Earthwork, Munsburrow, Co. Waterford
Co. Waterford |
Ritual/Ceremonial
Some places survive in the archaeological record not because they are visible on the ground, but because a cartographer once noticed something and drew a small circle on a map. At Munsburrow in County Waterford, a circular earthwork roughly thirty metres across was recorded on the 1927 edition of the Ordnance Survey six-inch map, and that notation is now the primary evidence that anything is there at all. Stand in the field today and you would see nothing unusual, just pasture rolling down a south-east-facing slope toward the ravine carved by the Clodiagh River.

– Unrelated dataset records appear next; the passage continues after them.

Compound & Space group & System & Method & Result \\
\hline
Bi$_2$Cs$_4$Mg & Pbca, orthorhombic & - & ML-r²SCAN+rVV10 & mean lattice thermal conductivity with one isotope of each element at 300 K by the Boltzmann equation in r2SCAN 0.296 W/(m K) \\
BCo$_2$PSe$_6$ & P-1, triclinic & at 300 K & ML-r2SCAN & isotopically pure lattice thermal conductivity 4.4 W/(m K) \\
AlIn$_3$K$_4$P$_4$ & Cc, monoclinic & - & ML-r²SCAN+rVV10 & mean lattice thermal conductivity with one isotope of each element at 300 K by the Boltzmann equation in r2SCAN 1.48 W/(m K) \\
AlInS$_4$Zn & P2$_1$/m, monoclinic & temperature: 300 & ML-r²SCAN+rVV10 & mean lattice thermal conductivity with one isotope of each element at 300 K by the Boltzmann equation in r2SCAN 4.8 W/(m K) \\
C$_{11}$H$_9$F$_2$NO$_3$ & P2$_1$, monoclinic & - & ML-r2SCAN & mean lattice thermal conductivity with one isotope of each element at 300 K by the Boltzmann equation in r2SCAN 1.26 W/(m K) \\
Ag$_{16}$Cu$_8$P$_8$S$_{31}$Se & P1, triclinic & temperature: 300 & ML-r2SCAN & mean lattice thermal conductivity with one isotope of each element at 300 K by the Boltzmann equation in r2SCAN 0.34 W/(m K) \\
BaMg$_7$O$_8$ & R-3m, rhombohedral & temperature: 300 & ML-r2SCAN & mean lattice thermal conductivity with one isotope of each element at 300 K by the Boltzmann equation in r2SCAN 4.9 W/(m K) \\
O$_4$Sb$_2$Sn & P4$_2$/mbc, tetragonal & temperature: 300 & ML-r2SCAN & mean lattice thermal conductivity with one isotope of each element at 300 K by the Boltzmann equation in r2SCAN 1.79 W/(m K) \\
CuF$_6$Hf & P-1, triclinic & at 300 K & ML-r²SCAN+U & isotopically pure lattice thermal conductivity 2.37 W/(m K) \\
ordered Ge$_{2.5}$Si$_{3.5}$As & I-4m2, tetragonal & at 300 K & ML-r2SCAN & isotopically pure lattice thermal conductivity 57 W/(m K) \\
K$_4$NbO$_{13}$Sc$_3$ & P6$_3$/m, hexagonal & at 300 K & ML-r2SCAN & isotopically pure lattice thermal conductivity 1.75 W/(m K) \\
Hg$_3$O$_{27}$Ru$_6$Si$_3$W & P-1, triclinic & at 300 K & ML-r2SCAN & isotopically pure lattice thermal conductivity 4.1 W/(m K) \\
Cs$_2$Mg$_3$S$_4$ & Ibam, orthorhombic & temperature: 300 & ML-r²SCAN+rVV10 & mean lattice thermal conductivity with one isotope of each element at 300 K by the Boltzmann equation in r2SCAN 1.78 W/(m K) \\
O$_3$RbSb & R-3, rhombohedral & at 300 K & ML-r2SCAN & isotopically pure lattice thermal conductivity 5.2 W/(m K) \\
Cd$_7$Mg$_8$S$_{14}$Te & C2/c, monoclinic & - & ML-r²SCAN+rVV10 & mean lattice thermal conductivity with one isotope of each element at 300 K by the Boltzmann equation in r2SCAN 2.70 W/(m K) \\
B$_2$Cu$_2$Na$_2$S$_5$ & I-4, tetragonal & temperature: 300 & ML-r2SCAN & mean lattice thermal conductivity with one isotope of each element at 300 K by the Boltzmann equation in r2SCAN 0.88 W/(m K) \\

Learned estimates of DFT results for materials that may not exist.

We ran ML-r²SCAN+rVV10 with HSE06 band edges on S-site Cl (Cl_S) in RbDyS2 (R-3m, rhombohedral) (remark: further charges may be stable; 4f levels left out) and found that its (1+/0) thermodynamic transition level above the valence band edge is 3.14 eV. When amorphous ZnBOxNy (Zn:B = 75:25, O:N = 73:27) is calculated with ML-r²SCAN+rVV10 (remark: a learned potential made the glass), the density ρ is 4.68 g/cc. When Ca4Be5Cd6Te15 (Pna21, orthorhombic) is calculated with ML-r²SCAN+rVV10, the modulus of rigidity (G) is 16.8 GPa. When Li2Mn3P9O28 (P-1, triclinic) is calculated with ML-r²SCAN+U, the E_f is -2.40 eV/atom. We ran ML-r²SCAN with HSE06 band edges on the TaNi3/GaP(110) interface (remark: this method failed a lab check) and found that its electron Schottky barrier is 1.21 eV. When Mn2CH2 (P-3m1, trigonal) is calculated with ML-r²SCAN, the bulk modulus K is 113 GPa. When TaTe3 (P21/m, monoclinic) is calculated with ML-r²SCAN+rVV10, the bulk modulus K is 38.2 GPa. When amorphous As54S33Sn13 is calculated with ML-r²SCAN with HSE06's shift (remark: a learned potential made the glass; this method failed a lab check), the estimated E_Tauc is 0.89 eV. When Cu2Zn3 (Imma, orthorhombic) is calculated with ML-r²SCAN, the plasma frequency ωp is 7.86 eV. We ran ML-r²SCAN+rVV10 on K4P21Br (C2/m, monoclinic) and found that its bulk modulus K is 20.4 GPa. When Sr4ZnIn6Ga4Au (P4/mmm) is calculated with ML-r²SCAN, the bulk modulus K is 46.9 GPa. We ran ML-r²SCAN+rVV10, quasi-harmonic to first order on AgCu2GeSe4 (P-4m2, tetragonal) and found that its average linear CTE at room temperature (r2SCAN) is 8.9 ppm/°C. We ran an ML model of the study of adsorption in HSE06 (starting from r²SCAN+rVV10's structures) on SrRuO4(11-1) surface (P2/c, monoclinic) and found that its energy of adsorption of CO from the Heyd–Scuseria–Ernzerhof (HSE06) functional is -0.37 eV. We ran ML-r²SCAN+rVV10 on Sr2BeSb2 (I-42d, tetragonal) and found that its effective hole mass is 0.34 m₀. We ran ML-HSE06 on amorphous Ge18Ga11Se35Te36 (remark: a learned potential made the glass) and found that its estimated band gap (tail states excluded) is 1.60 eV. We ran ML-r²SCAN on TlLa6Hf10Se6Te20 (C2/m, monoclinic) and found that its modulus of rigidity (G) is 13.8 GPa. We ran an ML model of the study of adsorption in HSE06+D4 (starting from r²SCAN's structures) on the (102) surface of Sr2BeSi2O7 (P-421m) and found that its ΔE_ads(H2O) at the HSE06-D4 level is -1.29 eV. When amorphous SiO2/HfO2 with a mixed-oxide dipole layer (75% Sm, 25% V) is calculated with ML-r²SCAN (remark: a learned potential made the glass; this method failed a lab check; the HfO2 is largely crystalline), the Vth shift is -0.378 V. When Li3AlSiO5 (Pna21, orthorhombic) is calculated with ML-r²SCAN, the bulk modulus K is 92 GPa. When LiPbLaSn(P2S6)2 (P1, triclinic) is calculated with ML-HSE06, the estimated band gap is 2.96 eV. When interstitial H in CaHfN2 (R-3m) (in the growth that favours it most) is calculated with ML-r²SCAN with HSE06 band edges (remark: further charges may be stable), the midgap formation energy is 0.81 eV. We ran an ML model of a dielectric-dependent hybrid + SOC on NaTa0.5Sb0.5O3/BaSnO3, coherently strained to (001)-oriented SrHfO3 (remark: this method failed a lab check) and found that its ΔEc (second layer relative to the first layer) is -1.35 eV. We ran ML-r²SCAN+rVV10 on a film of Mg(0001) on anatase-structured TiO2(101) (remark: this method failed a lab check) and found that its work of separation is 1.11 J/m². When CdV4O9 (P4/n, tetragonal) is calculated with ML-r²SCAN+U and HSE06, the static k value is 9.2.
# ML estimates (not first-principles results)

crystal & space group & case & method & remark & result \\
\hline
BeAlO(PO4) & Pnma & - & ML-DFT (r2SCAN) & without LO-TO splitting & highest zone-center phonon 1273 cm-1 \\
RbLi(NO3)2 & Pm & - & ML-DFT (r2SCAN) & - & shear modulus 8 GPa \\
Sr2AsO3N & Pnma & Sb on Sr's site & ML-r2SCAN with HSE06 band edges & further charges may be stable & transition level above valence band (0/-1) 3.1 eV \\
Cs2KGd3H2Br10 & Pmn2_1 & (010) facet & ML-r2SCAN+rVV10 & - & surface energy 0.2 J/m2 \\
MoSn2 & Fddd & (301) facet & ML-DFT (r2SCAN) & - & surface energy 1.1 J/m2 \\
Si2O3Se & Ima2 & (001) facet & ML-DFT (r2SCAN) & - & ionization potential 6.6 eV \\
Sr3Fe3N5 & P-1 & - & ML-hybrid DFT (HSE06) & - & electronic permittivity 7.1 \\
NaTa6Te8 & P-3 & - & ML-r2SCAN+rVV10 & - & bulk modulus 79 GPa \\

## triclinic F7 O1 S1 Sb1(-111) surface (P-1), from the bulk band edges
ML-HSE06 results
ionization potential: 10.5 eV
Estimates from a network trained on simulations for possibly hypothetical materials (not simulated directly)

ML-r²SCAN gives RhSbS3 in Pnma a Debye temperature of 305 K. ML-r²SCAN gives Gd<sub>2</sub>Ca<sub>2</sub>O<sub>5</sub> in Pbam an index of refraction of 1.99. ML-r²SCAN predicts that P6Pd2PbO15 in P3 has a hole Fröhlich coupling constant of 7.9. ML-r²SCAN predicts that Zn<sub>4</sub>Pd<sub>4</sub>Al<sub>3</sub> in Immm has an absorption cross section per unit volume of a small sphere in water from 700 to 1350 nm of 3.61 μm²/μm³. ML-r²SCAN predicts that Tl<sub>3</sub>LiSe<sub>2</sub>O<sub>8</sub> in P6<sub>3</sub>mc has a VB1–VB2 splitting of 0.000 eV. ML-r²SCAN predicts that InAuSn<sub>2</sub>S<sub>4</sub> in I-42m has an electron effective mass in the ab plane of 0.39 mₑ. ML-r²SCAN gives Li3Ti2Mn3Pd4 in R3m a lowest energy among non-FM spin configurations, referenced to FM of -35 meV per magnetic atom. ML-r²SCAN gives Ru<sub>2</sub>Ir<sub>3</sub>Sn<sub>5</sub>Nb<sub>10</sub> in Pmmn an optical reflectivity R at 633 nm of 57.9 %.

Output of a DFT surrogate for real and hypothetical materials (not first-principles results).

ML-HSE06 run on Pm2Ga2Te2I7Br [Cm] (remark: 4f levels left out) finished: predicted energy band gap = 2.26 eV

The site sits immediately west of the Clodiagh, a river that runs on a broadly south-west to north-east axis through this part of Waterford. That proximity to a river valley and a steep-sided ravine is itself a pattern worth noting: circular enclosures of this kind, which may represent anything from a ringfort to a burial mound depending on their date and construction, were frequently positioned near water and on slopes with natural defensive or drainage advantages. Without excavation, it is impossible to say what the Munsburrow earthwork actually was, and the fact that it has become invisible at ground level suggests that whatever once defined its outline, whether a bank, a ditch, or a low mound, has been levelled or heavily reduced over the decades since 1927. It exists now chiefly as a cartographic ghost, preserved in an inventory entry rather than in the landscape itself.